**Work instructions**
Decide whether each of these statements agrees with the text on church offerings, answering yes or no and quoting the words that settle it.
1. The tray for the offerings stands where the pastor can see how much people are giving.
2. The rich often arrive early.
3. Charlene Animashaun stayed on as head of the money-counters after the new pastor grabbed the money.

In one church I attended, the pastor proscribed altogether the giving of offerings in the smaller currency notes. “My God is not a poor God,” he declared. On another occasion, he required that money be collected for the visiting general overseer in only pounds or dollars.
One popular convention requires everybody in church to dance forward, one by one, to drop their offerings on a tray placed strategically in front of the pastor where he can observe exactly how much they are giving. This is designed to intimidate them into giving more than they would like to. It also serves to embarrass those who cannot give and stay behind.
At other times, they constrain their members to make public vows and pledges. One pastor admonishes his members: “Pledge more than you have; stretch your faith.” When the time comes to redeem the pledge, he will hit you with Ecclesiastes 5:4-6, which says if you make a vow and do not redeem it, God will destroy the work of your hands.
Blessing time
One technique is to take the offering early to ensure that people do not leave before the money can be taken from them. But sometimes this strategy backfires; the rich often come late.
In one of the services I attended, the pastor noticed that some of the wealthier church-members came in after the offering had been collected. So, he insisted it should be collected again. The reason he gave was a classic. He said: “I don’t want anybody here to be denied the blessings of the day.”
Of course, his god only blesses during offering times.
Yetunde Olanrewaju came up with what I presume is a parable. She said, one day a swarm of bees descended on a church while a service was in session. The people panicked and started running out of the building. But the pastor was up in arms: “Wait, wait, please wait,” he pleaded to no avail, “We haven’t yet collected the offering.”
God forbid that where two or three are gathered in the name of Jesus, an offering should not be collected.
Pastors have a free hand to be as honest or dishonest as their conscience permits. This ensures that financial impropriety is widespread in churches and Christian ministries but are buried under the carpet.
Charlene Animashaun was the head of the money-counters in her parish. While the offering was still being counted, the new pastor sent someone to collect a certain amount. Charlene sent word back that the count was still incomplete. The protocol was to document the amount and lodge it in the bank. That way, withdrawals would have a paper trail.
But the new pastor would not be denied. He barged into the counting room and reminded all and sundry that he was now the pastor. “What the pastor demands, the pastor gets; no questions asked.” He grabbed the money with the warning that his authority should never be challenged again.
Charlene got the message and quietly resigned her position as head of the money counters. Thereafter, she resigned from the church itself.
Soul traders
The plan was to have churches in our area come together one Sunday morning and go “prayer-walking.” We would evangelise as we go. But there was a logistical problem. If we would not have services in our churches that Sunday, how would the offering be collected?
Someone said, we would meet briefly in our churches just to collect the offering and then assemble as planned. But then another problem arose. Which churches would those converted to Christianity be asked to attend? A genius had a ready solution: “At the end of the exercise,” she said, “we will sit down and share the souls!”
“Alas, alas, that great city Babylon, that mighty city! For in one hour your judgment has come. And the merchants of the earth will weep and mourn over her, for no one buys their merchandise anymore: merchandise of gold and silver… horses and chariots, and bodies and souls of men.” (Revelation 18:10-13).

**Extracted data**
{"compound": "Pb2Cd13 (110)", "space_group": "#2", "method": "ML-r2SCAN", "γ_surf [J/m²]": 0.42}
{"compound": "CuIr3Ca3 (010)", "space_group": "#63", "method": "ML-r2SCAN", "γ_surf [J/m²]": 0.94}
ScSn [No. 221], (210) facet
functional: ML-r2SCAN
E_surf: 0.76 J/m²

---

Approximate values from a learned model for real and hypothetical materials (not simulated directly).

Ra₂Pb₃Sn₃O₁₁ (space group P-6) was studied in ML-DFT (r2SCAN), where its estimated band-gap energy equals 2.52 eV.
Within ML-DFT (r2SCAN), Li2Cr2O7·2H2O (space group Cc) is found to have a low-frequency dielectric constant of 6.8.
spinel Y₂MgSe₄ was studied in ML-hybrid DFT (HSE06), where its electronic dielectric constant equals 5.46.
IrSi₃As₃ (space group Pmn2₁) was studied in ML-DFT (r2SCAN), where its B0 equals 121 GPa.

**Answer area**
1. Yes: "placed strategically in front of the pastor where he can observe exactly how much they are giving"
2. No: "the rich often come late"
3. No: "quietly resigned her position as head of the money counters"